SUICIDE IN THE TRENCHES – Siegfried Sassoon

I always found this one of Sassoon’s most powerful poems. So simple in structure with its rhyming couplets yet encapsulating the horror that drove a happy young man to take his own life.

SUICIDE IN THE TRENCHES

By Siegfried Sassoon

I knew a simple soldier boy
Who grinned at life in empty joy,
Slept soundly through the lonesome dark,
And whistled early with the lark.

In winter trenches, cowed and glum,
With crumps and lice and lack of rum,
He put a bullet through his brain.
No one spoke of him again.

You smug-faced crowds with kindling eye
Who cheer when soldier lads march by,
Sneak home and pray you’ll never know
The hell where youth and laughter go.

9 thoughts on “SUICIDE IN THE TRENCHES – Siegfried Sassoon

    1. It is not one that I was familiar with. It had an impact on me and I thought it was well read too. Just the right face and tone.

      1. It is amazing how resilient people are. You can get used to anything. But it drove them crazy. I don’t really think they recovered. We talk about post traumatic stress but I don’t think anyone understands the subtleties and enormity. All people living in war suffer from it.

  1. Wow… Whenever I run into someone in uniform here (we live right by Hill AFB) I always stop and shake their hand and thank them for their service (much to Arn’s great annoyance for some reason). But I would never have thought of that. Powerful poem.
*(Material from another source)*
Calculated properties

Within r2SCAN, an In-on-Sc substitution in Y2Sc2GaN5 in R-3m, No. 166 (1 of 6 replaced) is found to have a substitution energy of 4.58 eV. Within r2SCAN, the (0 1 0) face of RbK2Cl3 in Immm, No. 71 (12.7 Å thick layer) is found to have a specific surface energy of 0.14 J m⁻². Within r2SCAN, a Zn-on-Mn substitution in TiMnRuAl in F-43m, No. 216 (1 of 8 replaced) (remark: doubtful) is found to have a near-Fermi-level density of states (DOS, window half-width ≈ 0.4 eV) of 0.700 states/eV per atom, a spin polarization near the Fermi level of -25.37 %, a total spin moment per cell of 21.59 μ_B and a largest local magnetic moment (spin contribution) of 3.615 μ_B. Within HSE06, the (0 1 0) face of Rb2MgZn2Se4 in C2/m, No. 12 (6.0 Å thick layer) is found to have a specific surface energy of 0.47 J m⁻². Within r²SCAN+rVV10, a neutral missing O atom (next to 2 Si) in SnGeSi2O8 in P2/m, No. 10 (pure-element reservoirs, 48-atom supercell) is found to have a formation energy E_f of 4.59 eV. SrMg2In9 in P4/mmm, No. 123 was studied in r2SCAN (remark: doubtful), where its near-Fermi-level density of states (DOS, window half-width ≈ 0.4 eV) equals 0.395 states/eV per atom. Within r2SCAN, a neutral missing O atom (next to 2 Ca, 2 Mg and 2 Zn) in CaMg6ZnO8 in P4/mmm, No. 123 (pure-element reservoirs, 32-atom supercell) is found to have a formation energy E_f of 5.80 eV. An Y-on-Zr substitution in ZrRu3C in Pm-3m, No. 221 (1 of 8 replaced) was studied in HSE06, where its near-Fermi-level density of states (DOS, window half-width ≈ 0.4 eV) equals 0.219 states/eV per atom. Within r2SCAN, a neutral missing As atom in ZrNi5As in P4/mmm, No. 123 (pure-element reservoirs, 28-atom supercell) is found to have a formation energy E_f of 2.29 eV. Within r2SCAN, the (0001) face of Sc6Sn2O in P-3m1, No. 164 (10.2 Å thick layer) is found to have a mean nearest-neighbor separation of 2.424 angstrom, a slab thickness d between the centres of the outermost atoms of 7.869 angstrom and a shortest nearest-neighbor distance of 2.208 angstrom. Within HSE06, a neutral S antisite on the Se site in Ba2Cu2SSe2 in C2/m, No. 12 (pure-element reservoirs, 28-atom supercell) is found to have a formation energy E_f of 0.07 eV. Within r²SCAN+D4, Fr2Te3 in Cmc21, No. 36 (remark: doubtful) is found to have a hole eff. mass (directional harmonic avg.) of 1.289 m₀. The (111) surface of UAl3 in Pm-3m (4.9 Å film) was studied in MS-PBEl (remark: not the ground state), where its near-Fermi-level density of states (DOS, window half-width ≈ 0.2 eV) equals 1.654 states/eV per atom, its spin polarization near the Fermi level equals 50.21 % and its largest local magnetic moment (spin contribution) equals 2.229 μ_B. Sb substituting for Cd (site 2 of 2) in Mg3Cd3Zn2Se8 in P-4 (1 in 6) was studied in MS1 (remark: doubtful: it includes the strain energy of another functional's geometry), where its substitution energy equals 2.93 eV. InGaS2 in I4/mcm, No. 140 was studied in r2SCAN, where its computed E_gap equals 0.19 eV. A neutral missing F atom (site 1 of 2) in KBaVF6 in P3m1, No. 156 (pure-element reservoirs, 27-atom supercell) was studied in HSE06 (remark: doubtful: it includes the strain energy of another functional's geometry), where its formation energy E_f equals 5.76 eV. Within r2SCAN, a neutral missing Pd atom in La2PdAs in Cmcm, No. 63 (32-atom supercell) is found to have an average outward displacement of the defect's nearest neighbors of 0.040 angstrom and a largest displacement magnitude among host-lattice atoms of 0.114 angstrom. The neutral O interstitial in V2W in I4/mmm, No. 139 (27-atom supercell) was studied in HISS, where its near-Fermi-level density of states (DOS, window half-width ≈ 0.4 eV) equals 0.703 states/eV per atom. Re substituting for Sn in CaSnO3 in R-3 (1 in 8) was studied in HSE06 (remark: doubtful), where its computed widest band gap in the vicinity of the Fermi level equals 2.474 eV. When undoped CaSnO3 (R-3) is measured, the band gap is 4.4 eV (powder, optical absorption). Within PBEsol, SnSi2Ge3 in C2/m, No. 12 (remark: without LO-TO splitting) is found to have a highest-frequency Γ mode without LO–TO splitting of 443 cm⁻¹. A Mn-on-Ti substitution in L12 TiPd3 (1 of 8 replaced) was studied in HSE12s, where its near-Fermi-level density of states (DOS, window half-width ≈ 0.4 eV) equals 0.146 states/eV per atom, its spin polarization near the Fermi level equals -0.37 %, its total spin moment per cell equals 4.748 μ_B and its largest local magnetic moment (spin contribution) equals 4.645 μ_B. Within PET-OMat-S (machine-learned potential), Tl2SeBr6 in I4/m is found to have a mean atomic volume of 33.8 A^3/atom. BeO in P42/mnm was studied in HSE06, where its computed widest band gap in the vicinity of the Fermi level equals 9.176 eV and its computed energy of the lowest unoccupied state relative to the highest occupied state equals 9.176 eV. Experimentally, BeO (wurtzite, P63mc) has a band gap of 10.6 eV. Within PBEsol, a (110)-cut slab of Ti2MoAl (≈14 Å thick, Ti → W substitution at the outermost Ti sites) is found to have a vacuum work function of 4.99 eV. Within PBEsol, the (0 0 1) face of Pd7Cu4In in P-1, No. 2 (19.8 Å thick layer) is found to have a vacuum work function of 5.05 eV. TiZr8 in P6/mmm, No. 191 was studied in r2SCAN, where its a equals 8.646 angstrom, its unit-cell edge length c equals 3.110 angstrom, its mass per unit volume equals 6.415 g/cm³, its mean nearest-neighbor separation equals 2.927 angstrom and its average distance from Zr to its 11 nearest neighbors equals 3.169 angstrom. Ag substituting for Pt (10-fold site) in YScPt2 in P21/m (1 in 16) was studied in r²SCAN+rVV10, where its near-Fermi-level density of states (DOS, window half-width ≈ 0.4 eV) equals 0.504 states/eV per atom. La3N2S in P-3m1, No. 164 was studied in SevenNet-0 (machine-learned potential), where its second-order elastic constant C44 equals 36.04 GPa, its Poisson's ratio (Voigt–Reuss–Hill average) equals 0.356, its longitudinal acoustic velocity (polycrystalline average) equals 4.750 km s⁻¹, its S-wave velocity of the polycrystalline material equals 2.244 km s⁻¹ and its elastic-constant Debye temperature T_D equals 273.1 K. bismuth antimonate in I41/a, No. 88 was studied in optB88-vdW (remark: doubtful: it includes the strain energy of another functional's geometry), where its E_f equals -1.50 eV atom⁻¹. The (0 1 0) face of Hf2ZrCN2 in Immm, No. 71 (11.4 Å thick layer) was studied in optB88-vdW, where its vacuum work function equals 2.89 eV. Hf6ZrNbN8 in P3m1, No. 156 was studied in WC, where its near-Fermi-level density of states (DOS, window half-width ≈ 0.4 eV) equals 0.264 states/eV per atom. Within HSE06, the (1 0 0) face of AgPb2ClBr4 in C2/m, No. 12 (11.9 Å thick layer) is found to have a computed E_gap of 3.04 eV.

  2. Haunting. Boys go to War, whether they want to or not, Men come back – far too many damaged whether physically or mentally. Yet, what would you say Opher we should not go to War, World War I was wrong I feel but World War II, what would you do stand by and let Hitler walk in.

    1. No. I do think some wars, very few, are justified. World War 2 and the battle against ISIS maybe. But all the others? No. Vietnam, Cambodia, Afghanistan, Iraq, Lebanon, Yemen, Syria…………… a whole bunch of wars fought for the wrong reasons.